The Milwr Tunnel is a mine drainage adit running some 10 miles from the hamlet of Cadole near Loggerheads, Denbighshire to Bagillt on the Dee Estuary in North Wales. It was originally built to drain the lead mines beneath Halkyn Mountain, which were plagued with flooding in their lower levels, but enabled the exploitation of new lodes and was variously used for the extraction of lead, zinc and limestone during its working history. It is part of a network of mines, lodes and natural cave systems – the Halkyn United Mines – that extends for up to 100 kilometres, the longest in the United Kingdom.

It forms part of the mine drainage system that is responsible for draining Ogof Hesp Alyn and leaving much of the River Alyn between Loggerheads and Rhydymwyn dry during summer months.

The first phase of the tunnel was driven by the Holywell-Halkyn Mining and Tunnel Company, a consortium of local mines, under the supervision of engineer Nathaniel R. Griffith of Wrexham. The Company was formed in 1896, its Secretary and Manager being John Philip Jones, and its directors listed as the Hon. C. T. Parker, H. A. Cope, J. B. Feilding, T. Snape, John Brock, Henry Taylor, and Eustace Carey. The mines involved hoped that the construction of the tunnel, by allowing them to work rich seams of ore at depth without incurring high pumping costs, would enable them to meet their low-cost international competition head-on.

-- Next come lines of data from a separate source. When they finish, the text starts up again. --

DFT results

* Fe5Co3Pd2 intermetallic in P4/mmm, No. 123, (101) surface plane, 10.8 Å thick layer: r²SCAN workfunction 4.08 eV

Simulation summary

r2SCAN predicts that BaCa3Pb8 (space group R32) has a lowest Γ-point phonon frequency excluding acoustic modes (imaginary reported as negative) of -62.48 cm-1.
PBEsol predicts that Ge₅SSe₃Te (space group R3m) has a lowest Γ-point phonon frequency excluding acoustic modes (imaginary reported as negative) of 44.48 cm-1, a lattice thermal conductivity at room temperature, averaged over x, y and z of 1.506 W/m·K, a lattice thermal conductivity perpendicular to the c axis at room temperature of 1.741 W/m·K, a c-axis κ_lat at room temperature of 1.036 W/m·K and an average lattice thermal conductivity of the isotopically pure crystal at room temperature of 1.518 W/m·K.
PBEsol predicts that SrCrGe (space group P4/nmm) (remark: not the ground state) has a lowest Γ-point phonon frequency excluding acoustic modes (imaginary reported as negative) of 106.4 cm-1.
r2SCAN predicts that In3As2S (space group P-3m1) has a lowest Γ-point phonon frequency excluding acoustic modes (imaginary reported as negative) of 65.27 cm-1.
{"compound": "ZnScY2 (110) surface", "space_group": "No. 99", "system": "9.7 Å thick film", "method": "HSE06", "remark": "doubtful: it includes the strain energy of another functional's geometry", "surface energy [J/m²]": 1.03}
{"compound": "Cu3AuPd2 (110) surface", "space_group": "No. 123", "system": "6.4 Å thick film", "method": "PET-OMAD-S (machine-learned potential)", "surface energy [J/m²]": 1.46}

First-principles data

Sb2Se3 [No. 62], +2.25% biaxial strain in the (100) plane / PBE+D3(BJ) / lattice constant a 11.45 Å / lattice constant b 4.079 Å / lattice constant c 11.57 Å / density 5.904 g/cm³ / mean distance to the nearest neighbour 2.686 Å / shortest distance from Sb to its first shell of neighbours 2.630 Å [measured: Sb2Se3 (orthorhombic, Pnma): a = 11.741, b = 3.962, c = 11.585 Å (40 K, Pnma setting, powder XRD, on the paper's own axes); unstrained Sb2Se3 (Pnma): density = 5.81 g/cm³ (300 K)]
NbWCo10Pt2Al2 (Imm2) / optPBE-vdW (remark: doubtful: it includes the strain energy of another functional's geometry) / mixing energy relative to NbCo5PtAl and WCo5PtAl in the Amm2 structure: -5.743 meV per atom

{"compound": "CuBa2O4", "space_group": "I4/mmm", "method": "DFT-PBEsol", "mean density of states in a window of roughly ±0.2 eV centred on EF [states/eV per atom]": 0.533}
{"compound": "Sr2Au3Ga", "space_group": "Pmm2", "system": "Zn substituting for Ga, 1 in 4", "method": "DFT-PBEsol", "mean density of states in a window of roughly ±0.4 eV centred on EF [states/eV per atom]": 0.509}
{"compound": "GaZn3Mo2Ta4", "space_group": "Amm2", "method": "SG4", "cell volume per atom [Å^3/atom]": 15.5}
{"compound": "IrY2Si", "space_group": "C2", "method": "hybrid DFT (HSE06)", "mean density of states in a window of roughly ±0.4 eV centred on EF [states/eV per atom]": 0.531}
{"compound": "Ag2HfCl6", "space_group": "P-31m", "system": "sheet, 1 layer", "method": "HISS+SOC", "ionisation energy [eV]": 8.49}
{"compound": "Zn3Cu2Au4", "space_group": "C2/m", "method": "DFT (r2SCAN)", "smallest interatomic separation [Å]": 2.640}
{"compound": "AlLa4SbS2", "space_group": "P2/m", "method": "hybrid DFT (HSE06)", "calculated Eg [eV]": 0.00}
{"compound": "Sr3ZnIn", "space_group": "Cmcm", "method": "hybrid DFT (HSE06)", "remark": "doubtful: it includes the strain energy of another functional's geometry", "formation energy per atom [eV per atom]": -0.26}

Tunnelling was commenced in July 1897 at Boot End, Bagillt, from a point 9 feet below high water mark on the Dee foreshore, where self-acting flood doors were fitted. It was driven at a gradient of 1:1000, initially brick lined where it passed through coal measures and shale, and unlined after the first 1.5 miles where it passed through chert and limestone, successively reaching the Pen-yr-Hwylfa, Dolphin, Drill, Coronation and Caeau veins; a branch tunnel accessed the Old Milwr vein. In 1908 driving stopped 2 miles from the portal at Caeau Mine, the limit of the company's mineral rights, at which time the tunnel was draining some 1.7 million gallons of water per day through the drainage channel cut in its floor.